- Selected text:

▼▼▼

The trend also helped to melt Arctic sea ice cover to a record low for December last month, the WMO said in a statement.

Last year "ranked as the warmest year on record, together with 2005 and 1998," the WMO added, confirming preliminary findings released at the global climate conference early December that were based on a 10-month period.

"The 2010 data confirm the Earth's significant long-term warming trend," WMO Secretary-General Michel Jarraud said. "The 10 warmest years on record have all occurred since 1998."

In 2010, the global average temperature was 0.53 degrees Celsius (0.95 degrees Fahrenheit) above the 1961 to 1990 mean that is used as a yardstick for climate measurements, according to the WMO, basing itself on a broad set of US and British-collected data.

That exceeded 2005 levels by 0.01 C (0.02 F) and was 0.02 C (0.05 F) above the 1998 mark, but within a margin of error that made the difference between the three years statistically insignificant, according to the WMO.

"Arctic sea ice cover in December 2010 was the lowest on record" for the month, the WMO also found.

Sea ice around the northern polar region shrank to an average monthly extent of 12 million square kilometres, 1.35 million square kilometres below the 1979 to 2000 December average, according to the UN weather agency.

"There's no good news with respect to that -- the Arctic ice continues to be extremely low," Jarraud told journalists.

Over the past decade, global temperatures have been the highest-ever recorded for a 10-year period since the beginning of instrument-based climate measurements in the mid-19th century.

Last month, even before the year was over, Jarraud confirmed that 2001 to 2010 set a new record as the warmest decade ever.

Recent warming has been especially strong in Africa, parts of Asia, and parts of the Arctic, according to the UN agency.

2010 turned out to be "an exceptionally warm year" in much of Africa and southern and western Asia, as well as in Greenland and Arctic Canada, but there were big variations worldwide.

Northern Europe and Australia were significantly cooler than average, with "abnormally cold" conditions for large parts of western Europe in December, including parts of Scandinavia.

The year was also marked "by a high number of extreme weather events" including Russia's summer heatwave and the devastating monsoon floods in Pakistan.

The agency says that the temperature observations on their own do not pin the cause on man-made greenhouse gases, although it believes this is confirmed separately by other research into carbon emissions in the atmosphere.

Britain's Meteorological Office and the University of East Anglia released provisional global figures on Thursday indicating that 2010 was the "second warmest year on record" with a mean temperature of a 14.5 degrees C.

Meanwhile US institutes including NASA have calculated that 2010 was the equal warmest or warmest in global terms. The WMO's figures were based on data from British and US agencies including the Britain's Met Office.

"Self-proclaimed climate change 'sceptics' may still try to claim that global warming stopped in 1998, but they cannot explain away the fact that nine of the 10 warmest years on record have all occurred since 2000," said Bob Ward, of the Grantham Research Institute on Climate Change and the Environment at the London School of Economics (LSE).

▲▲▲

- Instructions for the task:
Check the three statements below against the text on 2010 global temperatures. For each, answer yes if it agrees with the text or no if it does not, and quote the deciding words exactly.
1. The average monthly extent of sea ice around the northern polar region was above the 1979 to 2000 December average.
2. The WMO puts the 2010 global average temperature 0.53 degrees Celsius above the 1961 to 1990 mean.
3. Australia was significantly warmer than average.

- Data:
▼▼▼

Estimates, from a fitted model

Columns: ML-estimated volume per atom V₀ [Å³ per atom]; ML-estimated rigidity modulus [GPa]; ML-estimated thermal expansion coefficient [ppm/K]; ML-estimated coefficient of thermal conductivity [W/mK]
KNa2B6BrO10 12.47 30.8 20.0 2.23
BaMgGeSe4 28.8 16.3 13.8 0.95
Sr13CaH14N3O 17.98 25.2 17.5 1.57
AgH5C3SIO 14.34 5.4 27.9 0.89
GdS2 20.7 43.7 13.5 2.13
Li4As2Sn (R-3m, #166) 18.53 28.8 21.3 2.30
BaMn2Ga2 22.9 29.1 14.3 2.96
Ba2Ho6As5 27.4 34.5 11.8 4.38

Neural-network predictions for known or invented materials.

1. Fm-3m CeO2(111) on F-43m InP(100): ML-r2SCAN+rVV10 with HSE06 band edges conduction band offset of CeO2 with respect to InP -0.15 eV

▲▲▲

- Completed exercise:
1. No: "1.35 million square kilometres below the 1979 to 2000 December average"
2. Yes: "the global average temperature was 0.53 degrees Celsius (0.95 degrees Fahrenheit) above the 1961 to 1990 mean"
3. No: "Northern Europe and Australia were significantly cooler than average"